Fitz kicked off his shoes and scrambled up the ladder behind me. He hooked up his own carabiner, swung off the ladder, grabbed a rope and pulled himself up to the crosstrees, his bare feet walking up the mast.

“Show off,” I said.

“This is my favorite place on the ship,” Miller said, grinning, “best view you could ask for.”

He pulled out a spool of wire and asked me for the wire cutters, which were stored in my pocket along with a wrench. Both tools were tied with twine to my belt so they wouldn’t hurt anyone below if one of us (meaning me) fumbled them. Miller was securing shackles in the schooner’s rigging, looping wire through to prevent the pin from shifting or slipping from the shackles.

One key piece of advice for seafaring is “one hand for yourself and one hand for the ship,” and that rule of thumb as key today as it was hundreds of years ago. The idea is to hold on with one hand and work with the other. But whenever I wasn’t handing Fitz a tool, the ship had both my hands: one wrapped around a bolt on the crosstree and the other gripping a rope.

The boat rocked gently, but the height of the mast magnified the motion where Miller and I were perched. He was enjoying it. I was holding on tightly.

Fitz reminisced about climbing other ships’ masts during storms, about working to repair damage with waves buffeting the hull and rain lashing the sails. When the ship is underway and turning tightly, you don’t see the boat when you look down. You see the ocean.

After 10 or 15 minutes, the shackles were secure. We unhooked and climbed back down to tackle the lower-altitude chores that had to be done to prepare the Evans to take 22 passengers out on an overnight cruise.

For passengers and crew alike, traveling on a ship in Maine’s windjammer fleet is a leap back into history—at times busy and strenuous, at others peaceful and gorgeous.

From June through October, the Evans takes up to 22 passengers on trips around Penobscot Bay. The excursions range from lobster dinner cruises to six-night explorations of the bay and its islands.

The Evans sails with a crew of just four: its captain, a cook, a first mate and a deckhand. It takes more hands than that to run a sailing vessel. Guests who are able are asked to pitch in on shucking corn, hoisting sails and countless other tasks.
“None of this happens without the crew and guests,” said Capt. Brenda Thomas, a former banker who bought the ship in 1999.

Ship shape

After a schooner has spent a few days at sea, there’s a long check list of things that must be done before it will be ready for its next voyage.

The Evans’ crew greeted me at the wharf the morning it returned from its latest four-day sail.

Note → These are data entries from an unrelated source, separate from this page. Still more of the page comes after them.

Simulation summary

1. trigonal CrMoN2 (#164): SevenNet-l3i5 (machine-learned potential) V/N 9.5 Å³/atom
2. Al3PAs2 (P3m1), +2.4% biaxial strain in the (0001) plane: DFT (PBEsol) frequency of the lowest Γ-point optical mode (negative values denote imaginary frequencies) 67.04 cm⁻¹, average high-frequency dielectric constant 9.327
3. MgS (P63mc): BLYP+D3 calculated direct gap Eg,dir 3.676 eV
4. monoclinic ordered Cs2Zn0.5Hg0.5Cl4 (#6): r2SCAN meta-GGA V/N 35.2 Å³/atom
5. orthorhombic DyEuOsB2 (#62): PBE+U unit cell dimension a 6.886 Å, unit-cell edge length b 5.369 Å, lattice parameter c 10.49 Å
6. orthorhombic ordered InTe0.5S0.5 (#69), under biaxial strain of -0.8% in the (001) plane: r2SCAN meta-GGA calculated electronic band gap 0.20 eV
7. SnSiO4 (P-3m1): DFT (PBE) (remark: without LO-TO splitting) highest Γ-point phonon frequency 1096 cm⁻¹
8. monoclinic ordered PtNiGe0.5Si1.5 (#6): DFT (PBE) formation energy -0.53 eV per atom
9. HfSSe, 2D slab: DFT-LDA (remark: doubtful) IP 5.78 eV
10. CdSn3O4, 2D slab, in-plane uniaxial ε = -2%, ⊥ shortest lattice translation: HSE06@PBE calculated electronic band gap 2.50 eV
11. orthorhombic copper(I) gallium oxide (CuGaO2) (#36), at 2.5 gigapascals: DFT (PBEsol) unit cell dimension a 3.145 Å, unit-cell edge length b 5.844 Å, lattice parameter c 9.694 Å, D_calc 6.161 g/cm3, mean distance to the closest neighbouring atom 1.868 Å, minimum distance from O to its nearest neighbors 1.825 Å; vs observed: CuGaO2 (R-3m) at ambient pressure: density 6.034 g/cm³ (X-ray)
12. WMoTe4 (P-6m2), at 2 GPa: rev-vdW-DF2 relative change in volume ΔV/V0 -4.518 %
13. trigonal copper indium oxide (CuInO2) (#156): PW91 (remark: doubtful: it includes the strain energy of another functional's geometry) formation energy -0.96 eV per atom
14. rhombohedral LaLuAl2O6 (#155): HSE06 hybrid DFT calculated direct gap Eg,dir 6.721 eV
15. monoclinic ordered W0.25Mo0.75S0.75Te1.25 (#8), +3.6% [010]/[001] shear strain: optB88-vdW effective mass of electrons 0.65 mₑ
16. trigonal MgCd3Zn2O6 (#156): r2SCAN meta-GGA mh* (harmonic average over directions) 0.515 mₑ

This season, the ship is staffed by Miller; Tristan Feener, 20, a junior at Maine Maritime Academy who joined the Evans in early July; and First Mate Autumn Simpson, 17, who was offered a job at 15 after volunteering for a few sails and impressing the captain.

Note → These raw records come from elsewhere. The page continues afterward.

Calculated properties

a 5-atom Zn cluster on Ru(0001), lowest form found, unreacted with the surface
functional: r²SCAN+rVV10
remark: this method missed its lab check; a larger cell may hold a lower, longer shape
energy per atom relative to the bulk metal: -0.50 eV
binding energy per atom against free atoms (positive if bound): 2.19 eV
energy to split into adsorbed clusters of 3 and 2 atoms: 0.38 eV

zinc blende Al₀.₇₅Sc₀.₂₅N doped with 16.7% Y on the cation sites, stress-free, one quasi-random Al28Sc12Y8N48 cell
functional: HSE06 on r²SCAN+rVV10 geometries
remark: not checked against measurements
highest filled level relative to the wurtzite phase's (aligned at the anions): -0.10 eV
lowest empty level relative to the wurtzite phase's (aligned at the anions): -0.57 eV

gaseous Ge(OH)(hfac)⁺, doublet, cation of: (hexafluoroacetylacetonato)(hydroxo)germanium
functional: ωB97X-D3(BJ)
Hirshfeld charge on the Ge atom: 0.73 e
Hirshfeld charge on the hydroxo ligand: -0.02 e
Hirshfeld charge on the hexafluoroacetylacetonato ligand: 0.29 e
Hirshfeld spin population on the Ge atom: 0.64
Hirshfeld spin population on the hydroxo ligand: 0.19
Hirshfeld spin population on the hexafluoroacetylacetonato ligand: 0.17

organosilicate glass (SiCOH) with one methyl group to three Si (modelled as Si30C10O55H30), reaction Si-O + HCl → Si-Cl + H-O of one molecule with one Si-O bond, at one 1.63 Å bond picked as typical, with the attacked Si bonded to 3 O and 1 C, and the leaving O to 2 Si at an angle of 144° to the bond, in the product
functional: r²SCAN+rVV10
remark: the glass is a bond-switching model
Bader charge of the attacked Si: 3.05 e
Bader charge of the leaving O: -1.46 e
Bader charge of the molecule's Cl: -0.76 e
Bader charge of the transferred H: 0.64 e

amorphous InGaZnO₄ with a low mass density of 5.24 g cm⁻³, Zn atom (neighbours O at 1.90, 1.95, 2.07 and 2.11 Å; H at 1.77 Å; nearest metal Ga at 2.91 Å; 1.77 Å from the defect) at interstitial H (charge 0; as H on metal; nearest metals Zn at 1.8 Å, In at 2.4 Å, Zn at 2.6 Å, In at 2.7 Å and Zn at 2.8 Å)
functional: LAK on r²SCAN geometries
remark: a learned potential made the glass; the structure isn't a minimum in HSE06; this form is never the stable one in HSE06
net s spin on the atom (in its PAW sphere): -0.018 electrons
net p spin on the atom (in its PAW sphere): -0.007 electrons
net d spin on the atom (in its PAW sphere): 0.098 electrons

CH₂NH* → CH₂* + NH* on Rh(111)
functional: optB88-vdW//rev-vdW-DF2
remark: the same calculation in rev-vdW-DF2 missed its lab check
activation barrier from the adsorbed reactant: 1.34 eV
energy of the transition state relative to the gas-phase reactant: -0.31 eV

an O vacancy in amorphous In-Ga oxide (In:Ga = 1:5), mean over sites
functional: r²SCAN
remark: a learned potential made the glass; not checked against measurements
lowest single-hop barrier (charge +2, the vacancy moves): 0.67 eV

clean (100) surface of TiN, bis(ethylcyclopentadienyl)ruthenium adsorbed on a full inhibitor layer of hexanethiol (bound by HexSH → C6H13S* + ½ H2; 5.6 per nm²), less one molecule per cell,, 1.78 nm² cell
functional: transition-state theory on optB88-vdW//r²SCAN+rVV10
remark: not checked against measurements; with estimated vibrations
Arrhenius activation energy of molecular desorption (250 °C): 0.78 eV
log10 of the rate constant of molecular desorption in s⁻¹ (150 °C): 9.0
log10 of the rate constant of molecular desorption in s⁻¹ (250 °C): 10.8
log10 of the rate constant of molecular desorption in s⁻¹ (350 °C): 12.0

dissociative ionization of gas-phase NbO₂Cl by electron impact to give NbO₂⁺ + Cl + 2e⁻
functional: B2GP-PLYP-D3(BJ)//ωB97X-D3(BJ)
remark: not checked against measurements
thermochemical threshold energy at 0 K: 12.42 eV

wurtzite AlN alloyed with In and Y at 12.5% and 12.5% of the cation sites, respectively, stress-free, one quasi-random Al36In6Y6N48 cell, single domain
functional: GGA-PBEsol
remark: not checked against measurements
elastic constant C11: 293 GPa
elastic constant C12: 129 GPa
elastic constant C13: 113 GPa
elastic constant C33: 271 GPa
elastic constant C44: 83 GPa

Si2N2O (Cmc21), Al on Si's site, charge +1, spin 1, about C1 symmetry, nucleus: Si with 1 O at 1.60 Å and 3 N at 1.70 to 1.77 Å, 1.77 Å from the atom with the most spin
functional: DD-PBE0 on HSE06 geometries
net spin on the atom (in its Voronoi cell): -0.004 electrons

bare AlN (112̄0) surface, neutral C atom on N's site, 1.07 nm² cell
functional: r²SCAN+rVV10
remark: its k-points omit Γ, so the gap may be too wide
highest occupied level of the slab (with C in the fifth atomic layer, relative to vacuum): -5.84 eV
lowest unoccupied level of the slab (with C in the fifth atomic layer, relative to vacuum): -4.85 eV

It’s common for Maine’s schooners to hire high school and college students for the summer. The pay is only $200 to $300 a week (plus guest tips), but they get the benefit of living aboard a historic ship for the summer and eating meals alongside the guests when the ship is at sea.

My first duty was the most straightforward of the day, hauling off the trash and empty bottles that had accumulated over the past four days.

Then Miller took me down to the galley, tucked into the bow. All the cooking is done on a wood-fired 1905 cast-iron stove. A water tank hooked to the back of the stove provides hot water for the ship’s shower, which consists of a kitchen-style sprayer set up in one of the ship’s heads.

I scraped the surface of the stove clean with a wire brush. Then MIller and I scooped the ashes, grease and grime into a metal trash bin. Ash swirled through the galley, leaving us in a cloud. Miller handed me a sponge and a tube of stove polish, and I set to work covering every inch with the goop, which stained my hands black for days.

As I moved around to scrub the stove from every angle, the galley’s low ceilings and odd angles got the better of me. I left with a few lumps and bruises.
Later, after my time up the mast, I washed the 65-foot deck, fixtures and railings using a brush, hose, and liquid dish soap. Next, I helped tidy the cabins.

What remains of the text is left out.